Daily Mail characterizes Israeli tourists at Syrian look-out point as "ghoulish"

Ghoulish: Morbidly interested in death or disaster 

The Mount Bental Look-Out point in the Golan is one of the more popular Israeli mountain peaks, due in part to the beautiful views of the Golan, Mt. Hermon and Syria, and because it was the site of a battle during the Yom Kippur War in which 160 Israeli tanks successfully held off nearly ten times their number of Syrian tanks. 

Sightseers can also of course look down at the Syrian town of Quneitra and the Quneitra crossing point, the only border crossing between Syria and Israel on the Golan Heights – the sight, quite recently, of fierce fighting between rebels from the Nusra Front and Syrian government forces.

Here’s the Daily Mail’s headline, evidently inspired in part by an EPA photo of the Bental look-out point, published on Sept. 5th.

headline

Now here’s a photo (and caption), used to illustrate the Daily Mail article, of those “ghoulish” Israeli daytrippers:

photo

Here are the opening passages of the article:

Donning T-shirts, shorts and sunglasses, they stand on a mountainside platform, gazing into the distance through sets of binoculars.

But these Israeli daytrippers aren’t just admiring the landscape – they are watching a fierce battle just over the Syrian border. One that now involves ISIS.

The militant group – which released a video of their execution of American journalist Steven Sotloff earlier this week – are now just half a mile from the Golan Heights border crossing between Israel and Syria.

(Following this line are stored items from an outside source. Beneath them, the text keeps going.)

Within PBE, Rh4Pt2Al7 (space group R-3m) is found to have a formation energy of -1.04 eV per atom. α-sodium amide was studied in G0W0 from r²SCAN, before the exciton, where its calculated band gap by G0W0, before the exciton equals 4.98 eV. Within r²SCAN+rVV10, defect chalcopyrite manganese gallium selenide is found to have a volume of 24.6 Å³ per atom. Experiment gives it a volume of 24.76 Å³/atom (diffraction). TiVC₂ (space group I4₁/amd) (compare: mixture) was studied in LDA against the same mixture, where its energy in LDA above the mixture of its competing phases equals 29 meV per atom. Within r²SCAN, Y3CI3 (space group C2/m) is found to have a density of 5.03 g/cm³, an energy above competing phases of 48 meV/atom, a cohesive energy of 4.56 eV/atom and a states at Fermi level of 0.20 per eV per atom. Within r²SCAN, cubic barium fluoride is found to have a bulk modulus of 61 GPa. Measurements on it find a bulk modulus of 58.38 GPa (fluorite, single crystal, 298 K, adiabatic, from single-crystal constants, ultrasonic pulse). Within PBE, La₂MgFeO₆ (space group P2₁/c) is found to have a volume of 12.4 Å³ per atom. Within r²SCAN, LuZrN₂ (space group R-3m) is found to have a net magnetic moment of 0.00 μB per atom. BaMgMnGe2 (space group I-4m2) was studied in r²SCAN, where its density equals 5.14 g/cm³, its energy above competing phases equals 33 meV/atom, its cohesive energy equals 3.44 eV/atom and its states at Fermi level equals 0.08 per eV per atom. Rb₂BaCaBr₆ (space group Fm-3m) was studied in DD-RSH-CAM with spin-orbit coupling, where its calculated excess of the least direct gap over the band gap by DD-RSH-CAM equals 0.00 eV. Nb6Mn6Ge (space group R-3m) was studied in PBE, where its net magnetic moment equals 0.00 μB per atom. Within r²SCAN, CaBr₂ (calcium bromide) (space group C2/c) is found to have an electronic permittivity of 2.95. Within r²SCAN, Y₅Mg₃H₆ (space group P4mm) is found to have a density of 3.62 g/cm³, an energy above competing phases of 13 meV/atom, a cohesive energy of 3.38 eV/atom and a states at Fermi level of 0.35 per eV per atom. Within r²SCAN, Hg₃(AsO₄)Cl (space group P2₁3) is found to have a net magnetic moment of 0.00 μB per atom. Within PBE, Cs2O (space group Fm-3m) is found to have a formation energy of -0.87 eV per atom. In the lab, Cs2O (R-3m) shows a formation enthalpy of -82.1 kcal/mol, or -1.19 eV/atom (298 K). Within r²SCAN+U, GdW₂O₇(OH) (space group Pc) is found to have a calculated band gap of 4.17 eV. Within HSEsol, cubic perovskite rubidium germanium iodide is found to have a calculated least direct gap of 0.58 eV, a density of 4.51 g/cm³ and an energy above competing phases of 23 meV/atom. Li2NiMnO4 (space group Imma) was studied in r²SCAN, where its largest atomic moment equals 2.49 μB, its magnetisation equals 0.17 T and its lead of parallel spins over the best other order equals -43 meV per magnetic atom. Within r²SCAN+rVV10, BiPdO₂Cl (space group I4mm) is found to have a net magnetic moment of 0.00 μB per atom. BaSr₂Ti₂O₇ (space group I4/mmm) was studied in r²SCAN, where its density equals 5.41 g/cm³, its energy above competing phases equals 3 meV/atom and its cohesive energy equals 6.28 eV/atom. Within r²SCAN+rVV10, Na₃Lu₂Cl₉ (space group P1) is found to have a calculated band gap of 5.59 eV. Within HSE06, SbAsTe₂Se (space group R3m) is found to have a calculated least direct gap of 0.74 eV. Cs2KAgO2 (space group Pnnm) was studied in HSE06, where its calculated band gap equals 3.11 eV. Within r²SCAN, Ni4BH3 (space group C2/m) is found to have a volume of 6.9 Å³ per atom.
First-principles data

With r²SCAN+rVV10, we obtain for a free-standing (101) film of 6 cation layers cut from polar orthorhombic (Pmn21) HfO2 (indexed on a 3.4 × 5.1 × 3.8 Å cell, 1×2 cell, with 1 × (O²⁻ added on the positive face and O²⁻ taken off on the negative face) per 52 Å² cell) (remark: not checked against measurements; includes the effect of the field from its faces' net charge; it may have no barrier to the lower form; only metastable) a surface excess energy per unit area relative to the parent crystal, averaged over both sides of 2.196 J/m2, an E_rel (reference: bulk monoclinic P21/c) of 707.0 meV per cation and an E_rel with respect to the lowest minimum located for this film of 147 meV per cation.

With HSE06 on r²SCAN+rVV10 geometries, we obtain for a freestanding (001)-oriented ZrO2 thin film 6 cation layers thick, cut from the ferroelectric orthorhombic Pca2_1 phase (bulk P ∥ c, 1×2 cell, 1 × [F⁻(ads) on the +P face, substitutional F_O on the −P face] per 53 Å² cell) (remark: not checked against measurements; includes the effect of the field from its faces' net charge) an area-normalized excess energy ΔE/2A (average of both faces, relative to the crystal and free HF and H2O at 0 K) of 1.221 J/m2 and an excess energy over the bulk monoclinic (P21/c) polymorph and free HF and H2O molecules at 0 K of 401.6 meV per cation.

La1 Ni1 O2 (P4/mmm), (100) plane strained biaxially by -3%, remaining dimensions unchanged; GGA-PBEsol; lowest zone-centre optic mode frequency (negative when imaginary) 113.7 cm-1
Ca1 La2 O6 V1 (R3̄); PET-OMat-S (machine-learned potential); cell volume per atom 13.8 Å³ per atom
Ca1 O6 Pb1 Sr1 Zr1 (R3), ε = +1.6% along [11̄00], all other strain components zero; HSEsol+SOC; calculated lowest direct bandgap 3.896 eV
LuIr3B2 (P6/mmm); GGA-PBEsol; ρλ figure of merit for c-axis transport 8.131 10⁻¹⁶ Ω m²
ordered Y₃Zn₂Al₀.₅Ga₀.₅ (C2/m); PET-OMAD-S (machine-learned potential); formation energy -0.43 eV per atom
ordered PbS₀.₂₅Se₀.₅Te₀.₂₅ (P4/mmm), (001) plane strained biaxially by +1%, remaining dimensions unchanged; WC; calculated band gap Eg 0.15 eV
TiNbMo (Imma); GGA-PBEsol; bulk resistivity at room temperature 21.6 μΩ·cm
Pd1 Se1 Te1 (Pmn2₁); GGA-PBEsol; λe-ph 0.753; average distance an electron travels between collisions at 300 K 3.627 nm
CuAuAl2S4 (I-4); PBEsol+U; hole effective mass mh* harmonically averaged over directions 0.788 m_e; max. Γ phonon freq. (computed cell) 450.6 cm-1
ordered KLiSe₀.₅Te₀.₅ (P4mm); PET-OMAD-S (machine-learned potential); cell volume per atom 26.4 Å³ per atom
Ga1 Ir2 Mg1 (P4/mmm), +1.5% biaxial strain parallel to (100); SCAN+rVV10; DOS near EF (about ±0.2 eV) 0.277 states/eV per atom; average Fermi velocity 8.866 10⁵ m/s; E(ε) − E(0) 7.625 meV/atom; average in-plane stress (tensile positive) 5.913 GPa
Au1 I2 Rb3 (I4/mmm); MS1; cell volume per atom 50.6 Å³ per atom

Ga4AlAs5 (Cm)
functional: PBEsol
remark: doubtful: it relaxed to a cell whose proportions differ from the given one's by over 8%; without LO-TO splitting
highest optical phonon frequency at Γ: 368 cm⁻¹

cubic boron nitride, silicon substitutional on nitrogen, 1-in-27 replacement
functional: PBE
remark: doubtful: the moment doesn't fit the electron count, so bands are partly filled on this k-mesh
M_tot per cell: 0.778 μB
largest on-site spin moment: 0.237 μB

NbWS4 (Pmmn), neutral W-on-Nb antisite, 24-atom cell, from the pure elements
functional: PBE+D3(BJ)
ΔEf: 0.63 eV

cobalt disilicide (CoSi2) (I4/mmm, tetragonal), germanium substitutional on silicon, doped at 1 in 16, biaxially strained by +1% in the (001) plane
functional: MACE-MPA-0 (machine-learned potential)
substitution energy: 0.68 eV

Mg4 O8 Si1 Sn1 (P2/m, monoclinic), neutral silicon-on-magnesium antisite defect (6-fold site), 28-atom host supercell, chemical potentials taken from the elemental phases
functional: PBE
ΔEf: 4.99 eV

ε-gallium monotelluride (P-6m2, hexagonal)
functional: LDA
volume: 29.3 Å³ per atom
measured: GaTe (C2/m): volume = 29.94 Å³/atom (diffraction)

indium monoantimonide (InSb), slab cut parallel to the (110) plane, ≈9 Å thick, Sb → N substitution at the outermost Sb sites
functional: PBE
WF: 4.65 eV

As1 Nb3 P2 (Imm2, orthorhombic)
functional: PBE
remark: doubtful: it includes the strain energy of another functional's geometry
E_form: -0.92 eV/atom

Ba1 O12 Pb3 S4 (Pm, monoclinic)
functional: LDA
remark: doubtful: it includes the strain energy of another functional's geometry
ΔE_mix vs. Pnma PbSO3 and Pnma BaSO3: -2.142 meV per atom

O2 S1 Te1 Zr2 (P21, monoclinic), (1 0 0) surface plane, film 11.6 angstroms in thickness
functional: LDA
CBM depth below vacuum: 4.56 eV

Co1 Cu2 (Fm-3m, cubic)
functional: MACE-MPA-0 (machine-learned potential)
bulk elastic modulus: 88 GPa

Si5GeN8 (Pm)
functional: r2SCAN
theoretical E_gap: 4.68 eV

Ga3AlAs4 (P3m1), neutral As vacancy (site 1 of 4), 32-atom cell
functional: HSE06
remark: doubtful
M_tot per cell: 0.500 μB
largest on-site spin moment: 0.040 μB

gold (Au), slab cut parallel to the (111) plane, ca. 12 Å thick
functional: PW91
average DOS within approximately ±0.2 eV of the Fermi level: 0.293 states/eV per atom

Mo1 N2 V1 (P63/mmc, hexagonal), neutral vanadium-on-molybdenum antisite defect, 32 atoms per supercell
functional: r2SCAN
average DOS within approximately ±0.4 eV of the Fermi level: 0.287 states/eV per atom

Al1 Bi1 Li1 O6 Ta1 (P4mm, tetragonal)
functional: PBE
lattice constant a: 3.943 angstrom
length of lattice vector c: 7.787 angstrom
crystal density: 7.132 g/cm^3
average nearest-neighbor distance: 2.009 angstrom
average distance from Li to its 12 nearest neighbors: 2.728 angstrom

GeSc2SeS3 (Imm2)
functional: LDA
remark: doubtful: it includes the strain energy of another functional's geometry
ΔE_mix vs. I-4m2 GeSc2Se4 and I-4m2 GeSc2S4: 23.12 meV per atom

Al1 In1 S4 Zn1 (R3m, rhombohedral)
functional: PBE
lattice constant a: 3.953 angstrom
length of lattice vector c: 32.48 angstrom

brookite titanium(IV) oxide (Pbca, orthorhombic), (0 1 0) surface plane, film 9.2 angstroms in thickness
functional: r2SCAN
theoretical smallest direct gap: 3.048 eV
measured: bulk TiO2 (brookite, Pbca): band gap = 3.2 eV (direct)

CdSnTe3 (R3m), (11-20) surface, 8.9 Å film
functional: PBE
surface energy σ: -0.01 J m⁻²

Sc2AlGaO6 (R3)
functional: PBEsol
static dielectric constant κ: 16.4

ordered Ta0.25Nb0.75Sb (Pmm2, orthorhombic), neutral antimony-on-tantalum antisite defect, 32 atoms per supercell
functional: PBE
average nearest-neighbor outward relaxation at the defect site: 0.104 angstrom
largest displacement of a host atom: 0.194 angstrom

ordered Zr0.5Ti0.5 (P-3m1, trigonal), (10-10) surface plane, film 7.9 angstroms in thickness
functional: EAM (force field)
surface energy σ: 1.32 J m⁻²

Ga1 Ta3 Zn1 (Cmmm, orthorhombic)
functional: PBEsol
volume: 16.1 Å³ per atom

DFT results

PET-MAD-S 1.6 (machine-learned potential) run on ordered Rb0.8Cs0.2H in R-3m, rhombohedral finished: enthalpy of formation = -0.24 eV per atom
PBEsol run on NbTiC2 in Pmmn, orthorhombic finished: enthalpy of formation = -0.81 eV per atom
HSE06 run on In4GaAsSb4 in Imm2, orthorhombic (remark: doubtful: it includes the strain energy of another functional's geometry) finished: enthalpy of formation = -0.24 eV per atom
LDA run on Ni2CuAl in I4/mmm (remark: doubtful: it includes the strain energy of another functional's geometry) finished: enthalpy of formation = -0.43 eV per atom; vs measured: Ni2CuAl (alloy, Pm-3m): formation enthalpy = -155.6 kJ/mol (high-temperature direct reaction calorimetry)
r2SCAN run on RbAuClF2 in C2/m, monoclinic finished: enthalpy of formation = -1.69 eV per atom
MS-B86bl run on IrPt3Si8 in Pm-3m finished: enthalpy of formation = -0.48 eV per atom
optB86b-vdW run on Sr2Cu2GeSi in P4mm finished: enthalpy of formation = -0.39 eV per atom
PBEsol run on Ca2Pt2CoNiP4 in C222, orthorhombic finished: enthalpy of formation = -0.85 eV per atom
HSE06 run on MoGaO4 in I4_1md, tetragonal finished: enthalpy of formation = -1.86 eV per atom
PET-OMat-S (machine-learned potential) run on LaWN2 in P4/mmm, tetragonal finished: enthalpy of formation = -1.09 eV per atom
PET-OMat-S (machine-learned potential) run on Mo3N2 in R-3c, rhombohedral finished: enthalpy of formation = -0.33 eV per atom
LDA run on AgHg2GaTe4 in I-42m, tetragonal finished: enthalpy of formation = -0.15 eV per atom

First-principles data

Within HISS, monoclinic ordered Hf$_{0.5}$Ti$_{0.5}$CoB$_{3}$ (C2/m) (pressure: 10 GPa) is found to have a calculated E$_{g}$ of 0.00 eV.

monoclinic ordered Cs$_{2}$SeTe$_{0.5}$S$_{1.5}$ (Cc) (P1-ordered, unlike-pair fraction 38%) was studied in HSE06 (remark: doubtful: a label or description may not fit the structure that was computed), where its calculated E$_{g}$ equals 1.87 eV.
Simulation summary

Formula	Space group	Functional	Height above the crystal of the lowest other structure that a search finds, as a learned potential, and not DFT, relaxes both [meV per atom]
Ta4RePt2	I4/mmm	a learned potential	90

Computed values

MgTiN2 [R-3m] by r2SCAN shifted to the HSE06 gap => refractive index for 589 nm light polarised normal to the c axis 3.53, c-axis refractive index at 589 nm 2.91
{"compound": "Ti3C2Si", "space_group": "P63/mmc", "system": "-0.5% uniaxial strain along [1-100]", "method": "DFT-PBEsol", "density of states within about 0.4 eV of the Fermi level [states/eV per atom]": 0.303, "energy relative to the unstrained cell [meV/atom]": 0.342, "uniaxial stress, positive in tension [GPa]": -1.752}
{"compound": "Sr2HfRuO6", "space_group": "I4/m, no. 87", "method": "LAK", "density of states within about 0.4 eV of the Fermi level [states/eV per atom]": 0.240, "spin polarisation near the Fermi level [%]": -99.89, "largest spin moment on one atom [μB]": 1.423}
{"compound": "SiGe5Sb8", "space_group": "Pm, no. 6", "method": "DFT-PBEsol", "density of states within about 0.4 eV of the Fermi level [states/eV per atom]": 0.314}
{"compound": "MgTi4O8", "space_group": "R-3m, no. 166", "system": "+1.5% equibiaxial strain in (0001)", "method": "GFN1-xTB (tight binding)", "density of states within about 0.4 eV of the Fermi level [states/eV per atom]": 0.645, "energy relative to the unstrained cell [meV/atom]": 3.217, "mean in-plane stress, positive in tension [GPa]": 3.351}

La4InS3 (Pm-3m) (compare: mixture) was studied in RPBE, where its RPBE band gap equals 0.00 eV.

Calculated properties

Calculations on Ta$_{4}$Cu$_{3}$ in P6/mmm, hexagonal with EAM (force field) yield a volume per atom of 15 Å³/atom.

DFT results

We ran PBEsol on tetragonal SrCuAsF (space group P4/nmm, tetragonal) (sheared by +1.12% between the [100] and [001] axes) and found that its lowest optical phonon frequency at Γ (imaginary shown as negative) is 57.03 cm^-1.
We ran r2SCAN on tetragonal MnV₃P₂ (space group I4mm, tetragonal) and found that its lowest optical phonon frequency at Γ (imaginary shown as negative) is 155.4 cm^-1.
When orthorhombic NaHSe (space group Amm2, orthorhombic) is calculated with rev-vdW-DF2, the lowest optical phonon frequency at Γ (imaginary shown as negative) is 27.98 cm^-1.
We ran r2SCAN on tetragonal BeOsSi (space group I4mm, tetragonal) and found that its lowest optical phonon frequency at Γ (imaginary shown as negative) is 287.0 cm^-1, its average κL at 300 K is 30.13 W m⁻¹ K⁻¹, its lattice thermal conductivity perpendicular to the c axis at 300 K is 30.62 W m⁻¹ K⁻¹, its κph ∥ c at 300 K is 29.13 W m⁻¹ K⁻¹ and its κl,avg (300 K, no isotope scattering) is 31.31 W m⁻¹ K⁻¹.
When Heusler TiRu2Ga (space group Fm-3m) is calculated with HSE06, the lowest optical phonon frequency at Γ (imaginary shown as negative) is 187.4 cm^-1.
When monoclinic F (space group C2/m, monoclinic) (at p = 4.5 GPa) is calculated with PBEsol+D3(BJ), the lowest optical phonon frequency at Γ (imaginary shown as negative) is 148.2 cm^-1.
When tetragonal BiSeO (space group I4/mmm, tetragonal) (ε_[001] = +2%, uniaxial) is calculated with PBEsol, the lowest optical phonon frequency at Γ (imaginary shown as negative) is 53.73 cm^-1, the average κL at 300 K is 2.884 W m⁻¹ K⁻¹, the lattice thermal conductivity perpendicular to the c axis at 300 K is 3.479 W m⁻¹ K⁻¹, the κph ∥ c at 300 K is 1.694 W m⁻¹ K⁻¹ and the κl,avg (300 K, no isotope scattering) is 2.903 W m⁻¹ K⁻¹.
We ran PET-OMat-S (machine-learned potential) on Y3GaAlN5 (space group R3m) (on the lattice of In3GaAlN5) and found that its lowest optical phonon frequency at Γ (imaginary shown as negative) is -29.48 cm^-1.
We ran r2SCAN+D3(BJ) on InBrI2 (space group Cm) and found that its lowest optical phonon frequency at Γ (imaginary shown as negative) is 28.29 cm^-1.
When fluorite-type PtAl₂ is calculated with PET-MAD-S 1.6 (machine-learned potential), the lowest optical phonon frequency at Γ (imaginary shown as negative) is 231.8 cm^-1.
When trigonal Al₂C (space group P3̄m1, trigonal) is calculated with HSE06+D3(BJ), the lowest optical phonon frequency at Γ (imaginary shown as negative) is 311.7 cm^-1.
When cubic Mg₃Ga (space group Pm3̄m, cubic) is calculated with optPBE-vdW, the lowest optical phonon frequency at Γ (imaginary shown as negative) is 126.3 cm^-1.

At the PBEsol+DMFT level, MoS3TeTi in P3m1, trigonal shows a largest persistent d-electron local moment in the paramagnet of 0.136 μB, an instantaneous d-shell moment (maximum over sites) of 1.765 μB and a mass enhancement factor of 1.111.

According to PBEsol+DMFT, Ti4N2AsSb in P-6m2 has a largest persistent d-electron local moment in the paramagnet of 0.141 μB, an instantaneous d-shell moment (maximum over sites) of 1.576 μB and a mass enhancement factor of 1.173.

At the PBEsol+DMFT level, NbC in Cmcm shows a largest persistent d-electron local moment in the paramagnet of 0.072 μB, an instantaneous d-shell moment (maximum over sites) of 1.659 μB and a mass enhancement factor of 1.057.

According to PBEsol+DMFT, OTi4 in Pm-3m, cubic (constrained to the Zr4O lattice) has a largest persistent d-electron local moment in the paramagnet of 0.460 μB, an instantaneous d-shell moment (maximum over sites) of 1.771 μB and a mass enhancement factor of 1.458.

The Queneitra crossing has already seen fierce fighting between the Syrian army and the al-Qaeda-affiliated Nusra Front, with the rebels taking control of the Syrian checkpoint just weeks ago.  

Today, smoke could be seen rising from the outskirts of the town of Quneitra as the Syrian military fired at the rebels, killing at least 16

Overlooking orchards spilling down the mountainside, the platform was the perfect spot for the local daytrippers to watch battle commence.

‘I can see the terrorists at the checkpoint,’ Majd Abu Akl, a Druze Israeli farmer, looking east through binoculars to Syria, told the Financial Times.

He identified some of the men as belonging to the Nusra Front by their black uniforms, while others were driving around in UN jeeps with black ISIS flags.

Israelis, who have long considered Syrian President Bashar al-Assad their bitter foe, are now worried about the threat of the ever-nearing militants.

‘There is a battle for control on the other side of the border; we are watching it carefully,’ said Peter Lerner, a spokesman for the Israel Defence forces.  So far it hasn’t been pointed in our direction, but we need to be prepared for that day.’

Even if we are to assume that some of the Israelis seen in the photo came to his extremely popular lookout site specifically to watch the fighting, the big question which leaps to mind is how on earth the Daily Mail was able to establish that they came because they get perverse “ghoulish” pleasure in watching the death and destruction.

Finally, in a classic case of burying the lead, the next passage in the article highlights another dynamic related to ISIS.

It comes as a report of a gathering of ‘thousands’ of ISIS supporters at Jerusalem’s Temple Mount has increased concerns that the extremist group’s sights are focused on Israel as a future target.

So, to recap:

1. A few dozen Israeli tourists go to Mt. Bental, where those “armed with binoculars” can evidently see fighting between Islamist rebels and Syrian government forces over the Quneitra border crossing.

2. Thousands of Palestinians showed up at Jerusalem’s Temple Mount to show their support for barbaric jihadists known as ISIS.

3. The Daily Mail frames the story by speculating on the ill-motives of the Israeli tourists, while brushing aside (evidently as morally insignificant) the ugly spectacle of thousands of Palestinians showing their support for ISIS. 

As our analysis of the UK media’s coverage of the region consistently indicates, not only do foreign journalists see their job as making sure that “every flaw in Israeli society is aggressively reported”, but in fact often manage to frame even the most benign and innocent Israeli behavior in the most negative light possible.